After putting an enabling clause in the law to increase the peak GST rate to 40 per cent from the proposed 28 per cent, the council has now proposed a maximum compensation cess of 15 per cent which would be levied on the total taxable price of the goods and services, and not just on the tax, as is the case with Education Cess.
The proposed cess, also called sin tax, is likely to be levied on demerit and luxury goods such as aerated drinks and luxury cars, only for the first five years. However, government sources hint that the cess could be extended beyond this time period. The funds collected through the cess would be used to compensate states for the losses incurred by them due to the implementation of GST. The states would be fully compensated for losses in the first five years.

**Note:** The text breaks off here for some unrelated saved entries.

DFT results

We ran PBEsol on ordered Sn₀.₇₅Ge₀.₂₅Te₀.₇₅Se₀.₂₅ (#160) (biaxial ε∥ = -2%, (0001) plane) and found that its a is 8.482 Å, its unit-cell parameter c is 11.14 Å, its density ρ is 6.391 g/cc, its average nearest-neighbor distance ⟨dNN⟩ is 2.829 Å, its minimum first-shell coordination distance d_min of Sn is 2.825 Å and its largest Sn–ligand distance in the first coordination shell is 3.334 Å.
We ran GFN1-xTB (tight binding) on ordered W₀.₅Mo₀.₅Se₁.₅S₀.₅ (#156) and found that its mean atomic volume is 19 Å^3/atom.
When Bi₂OSCl₂ (#115) is calculated with PBEsol, the calculated band gap is 1.1 eV.
We ran LDA on SnGe3 (P3m1) and found that its mean atomic volume is 25 Å^3/atom.
When Sn₅PbBa₄O₁₅ (#123) is calculated with PBE, the calculated min. direct gap is 1.182 eV.
When a 2D form of CdSeMoO₆ (in-plane strain: +1.5%, biaxial) is calculated with r2SCAN, the ionization potential (IP) is 8.9 eV.
When InHgO (P4/mmm) is calculated with AM05, the mean atomic volume is 19 Å^3/atom.
When HgB₂TiO₆ (#148) (biaxial ε∥ = +1.5%, (0001) plane) is calculated with GW (G0W0@PBEsol), the calculated min. direct gap is 4.096 eV.
When Pb₂CoMnGd₂ (#115) is calculated with LDA (VWN), the magnetic moment is 3.0 μB/atom.
We ran r2SCAN on TaW₂VO₈ (#35) and found that its mean atomic volume is 11 Å^3/atom.
We ran LDA on Ni₃Co₃FeMn (#166) and found that its magnetic moment is 1.2 μB/atom.
We ran PBEsol on BiCuSeO (P4/nmm) (at 5 GPa) and found that its mean atomic volume is 16 Å^3/atom.
When ScYO₃ (#155) is calculated with LDA, the calculated band gap is 4.4 eV. As measured, ScYO3 (amorphous) has a band gap of 6.0 eV (film).
When Hf₂TiC₂N (#107) is calculated with PBEsol, the a is 3.165 Å, the unit-cell parameter c is 13.48 Å, the density ρ is 10.89 g/cc, the average nearest-neighbor distance ⟨dNN⟩ is 2.209 Å, the minimum first-shell coordination distance d_min of N is 2.220 Å and the largest N–ligand distance in the first coordination shell is 2.328 Å.
We ran PBE on ordered Si₀.₅Ge₀.₅ (#51) and found that its bulk modulus B0 is 75 GPa.
When rock-salt ZrN (Fm-3m) (+0.75% biaxial strain in the (001) plane) is calculated with AM05 (remark: without LO-TO splitting), the top zone-centre optical mode is 507 cm⁻¹.
When M'-LuTaO4 (P2/c) is calculated with PBEsol, the mean atomic volume is 12 Å^3/atom. Experimentally, LuTaO4 (P2/c) has a volume of 11.92 Å³/atom (diffraction).
When Co4Cu (Cm) (-2% uniaxial strain along [100]) is calculated with PBEsol, the average DOS within approximately ±0.2 eV of the Fermi level is 0.977 states/eV per atom, the spin polarization near EF is -65.38 %, the maximum spin magnetic moment on a single atom is 1.551 μB, the total energy per atom referenced to zero strain is 3.443 meV atom⁻¹ and the uniaxial normal stress (compression negative) is -5.269 GPa.
We ran PBEsol on ordered Al₀.₂₅In₀.₂₅Ga₀.₅P₀.₇₅As₀.₂₅ (#44) and found that its formation enthalpy is -0.3 eV per atom.
When ordered PbZr₀.₅Ti₀.₅O₃ (#25) is calculated with PBE, the lowest zone-center optical phonon frequency (negative if imaginary) is 45.31 cm⁻¹, the average high-frequency dielectric constant is 6.144 and the static refractive index n(0) averaged over directions is 2.479. Measurements on PbZr0.5Ti0.5O3 (alloy, P4mm) find a refractive index of 2.54 (film, ellipsometry at 633 nm). Measurements on PbZr0.5Ti0.5O3 (perovskite, P4mm) find an electronic permittivity of 5.64 (film, spectroscopic ellipsometry).
We ran revPBE on AuInSb₂ (#156) and found that its average DOS within approximately ±0.2 eV of the Fermi level is 0.633 states/eV per atom and its ⟨vF⟩ is 5.458 10⁵ m/s.
When InB₅P₆ (#8) is calculated with PBE, the mean atomic volume is 14 Å^3/atom.
When HfZr₂O₆ (#164) is calculated with r2SCAN, the hole conductivity effective mass (directional harmonic mean) is 0.713 m0.
We ran PBEsol on cubic perovskite TiPbO₃ (P = 8 GPa) (remark: without LO-TO splitting) and found that its top zone-centre optical mode is 544 cm⁻¹. In experiments on TiPbO3 (tetragonal, P4mm) at ambient pressure, the highest zone-centre phonon is 794 cm⁻¹ (single crystal, A1(LO3) mode, Raman).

While tax experts and analysts have welcomed the announcement of 15 per cent cap on the cess, bringing in much-needed certainty, not many of them are encouraged by the signals that the government and the GST Council have been sending with regard to the tax rates.
Though the expectation is that the cess would be levied only on luxury and demerit goods, the law on compensation cess does not clearly state that it won't be levied on any other goods. That in itself is a bit of a worry for the industry.
Besides, the government is yet to define luxury goods. Would a Honda City car be categorised as a luxury item or would only cars and automobiles priced over Rs 25 lakh be labelled as luxury items - there is still no clarity on this.
There is already speculation that the inclusion of the enabling provision in the GST law to increase the peak rate from 28 per cent to 40 per cent was done with the intention of increasing the peak rate as soon as the compensation cess ceases to exist after the first five years.
May be apt to say that the developments in the past six months have pointed to a rather unfavourable GST regime.